Egan & Hackett v. Parliament

T-190/10 Case
CJEU
lawful basis

Case Excerpts (7)

summary
Access: Exercise of the right to access cannot be systematically denied on the basis of privacy violations without analyzing the specific circumstances. (¶¶ 89-94)
¶89 excerpt
Moreover, the examination required for the processing of a request for access to documents must be specific in nature. First, the mere fact that a document concerns an interest protected by an exception is not of itself sufficient to justify application of that exception. In principle, such an application can be justified only if the institution has previously determined that access to the document would specifically and actually undermine the protected interest. Second, the risk of the protected interest being undermined must be reasonably foreseeable and not purely hypothetical (Toland v Parliament, paragraph 29).
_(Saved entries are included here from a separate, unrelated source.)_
First-principles data

ZnFeF5 (space group P-1); r²SCAN+U; elastic constant (C44) 28.9 GPa; elastic constant (C55) 45.3 GPa; elastic constant (C66) 39.2 GPa; elastic constant (C14) -14.9 GPa; elastic constant (C15) 12.7 GPa; elastic constant (C16) -20.7 GPa
B6Co21Ge2 (space group #225); r2SCAN; electrons per atom (filled shells, B 2p) 2.8; band centre from the Fermi level (filled shells, B 2p) -4.67 eV
AgNpPb2S5 (space group #36); r²SCAN+rVV10; net moment 0.22 μB per atom
La2CuMnS5 (space group Cmc21); r2SCAN; electrons per atom (filled shells, La 5d) 1.8; electrons per atom (filled shells, La 4f) 0.2; band centre from the Fermi level (filled shells, La 4f) -2.14 eV; electrons per atom (filled shells, Cu 3d) 9.6; band centre from the Fermi level (filled shells, Cu 3d) -2.23 eV; electrons per atom (filled shells, Mn 3d) 5.3
Ba2PbB2S6 (space group C2/m); r²SCAN+rVV10 shifted to the HSE06 gap; refractive index at 589 nm (at 9° from c) 2.35; refractive index at 589 nm (nearly perpendicular to the bc plane) 2.57; refractive index at 589 nm (along b) 2.67
AtLuSe (space group #59); HSE06; calculated least direct gap 2.70 eV; calculated band gap with spin-orbit coupling 2.06 eV; calculated least direct gap with spin-orbit coupling 2.06 eV
GaMo2Ti3 (space group #65); r2SCAN; colour CIELAB (L*) 81; colour CIELAB (a*) 0.00; colour CIELAB (b*) 5; colour CIELAB (C*) 5
ZnBeS2 (space group Pna21); r²SCAN shifted to the HSE06 gap; onset of direct absorption at 1 per μm 4.89 eV; calculated onset above band gap 0.23 eV; onset of direct absorption at 10 per μm 5.38 eV; direct absorption at 589 nm 0.00 per μm; efficiency of an ideal solar cell 0.5 μm thick by direct absorption 0.0 %
Al4Ca2Pd3Pt (space group #115); r2SCAN; mean Bader basin volume (Ca) 13.8 Å³; mean Bader basin volume (Pd) 31.1 Å³; mean Bader basin volume (Pt) 30.2 Å³; mean Bader basin volume (Al) 9.4 Å³
AuCuGe2Y2 (space group #156); r2SCAN; energy of formation -0.83 eV per atom
Ba2CsO6Re (space group #148); r²SCAN+SOC; valence spin splitting 0.00 meV; valence spin splitting coefficient α 0.00 eV Å; conduction spin splitting 0.00 meV; conduction spin splitting coefficient α 0.00 eV Å
Ag4CaZn8 (space group #139); r2SCAN; bulk modulus 83 GPa
Ti2Sn3 (space group Cmce); r2SCAN; permittivity at 633 nm (ε1) 3.0; permittivity at 633 nm (ε2) 23
Cu6Sn2Sr (space group #123); r2SCAN; colour CIELAB (L*) 83; colour CIELAB (a*) -3; colour CIELAB (b*) 7; colour CIELAB (C*) 8
As3PSc8Se3 (space group #166); r2SCAN; field gradient Vzz (As) 1.44 ×10²¹ V/m²; field gradient's asymmetry (As) 0.58; quadrupole coupling size (As) 10.8 MHz; highest NQR line (As) 5.71 MHz; field gradient Vzz (P) -0.15 ×10²¹ V/m²; field gradient's asymmetry (P) 0.00
Cu5O13TlV3 (space group #2); r²SCAN+U; energy of formation -1.57 eV per atom
NaCl-type BrCu; r²SCAN+SOC; valence spin splitting 0.00 meV; valence spin splitting coefficient α 0.00 eV Å; conduction spin splitting 0.00 meV; conduction spin splitting coefficient α 0.00 eV Å
Mg2ZnIn2 (space group Amm2); r2SCAN; reflectance (450 nm) 85 %; reflectance (550 nm) 85 %; reflectance (633 nm) 82 %; reflectance (650 nm) 81 %
BaCu3F12Na4 (space group #204); r²SCAN+U; net moment 0.15 μB per atom
RhZnSn4 (space group I4/mcm); r2SCAN; colour CIELAB (L*) 85; colour CIELAB (a*) -2; colour CIELAB (b*) 2; colour CIELAB (C*) 3
AsCaMg2N (space group #123); r²SCAN shifted to the HSE06 gap; refractive index at 589 nm (across c) 3.23; refractive index at 589 nm (along c) 3.41
CsF6NpRb2 (space group #12); r²SCAN+U; energy of formation -3.37 eV per atom
Ba2InIrO6 (space group #12); r2SCAN; other spins edge below the valence band top 0.33 eV; other spins edge above the conduction band bottom 1.81 eV
BiCsSn (space group #186); r²SCAN+rVV10; gap slope with pressure -15.9 meV/GPa; calculated gap slope with log volume 0.36 eV; calculated least direct gap slope with log volume 0.04 eV; hydrostatic bulk modulus 22.6 GPa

That examination must be apparent from the reasons for the decision (Case T-2/03 Verein für Konsumenteninformation v Commission [2005] ECR II-1121, paragraph 69; Franchet and Byk v Commission, paragraph 115; and Toland v Parliament, paragraph 29).
¶90 excerpt
Therefore, if the Parliament decides to refuse access to a document which it has been asked to disclose, it must explain how access to that document could specifically and effectively undermine the interest protected by an exception laid down in Article 4(1)(b) of Regulation No 1049/2001 (see, to that effect, Sweden and Turco v Council, paragraph 49).
¶91 excerpt
Such an explanation cannot therefore consist of a mere assertion that access to certain documents would undermine privacy within the meaning of Article 4(1)(b) of Regulation No 1049/2001.
¶92 excerpt
In the present case, it must be noted that in the fourth, fifth and sixth paragraphs of the contested decision, the Parliament justifies its refusal to grant the applicants access to the documents containing the names of the persons whose identity they seek to establish only in very general terms. In particular, the Parliament does not explain why, as it states in the fourth paragraph, the names that the applicants seek ‘constitute personal data, disclosure of which would infringe the privacy interests of the individuals concerned, under the terms of Regulation … No 45/2001 and Article 4(1)(b) of Regulation … No 1049/2001’, or why ‘[r]egarding the registers of … assistants’ financial interests …, by virtue of Regulations … No 45/2001 and … No 1049/2001, documents containing personal data of former MEP assistants are not subject to public disclosure’.
¶93 excerpt
In this way, the Parliament systematically took the view that the public should not have access to documents revealing the identity of former MEP assistants and it did not carry out an examination to show that that access would specifically and effectively undermine their privacy within the meaning of the provisions in question, nor did it verify whether the risk of the protected interest being undermined was reasonably foreseeable and not purely hypothetical.
¶94 excerpt
Likewise, by simply relying on the provisions and rules mentioned at paragraph 83 above, the Parliament fails to show to what extent the disclosure of documents containing the names of former MEP assistants would specifically and effectively undermine their right to privacy.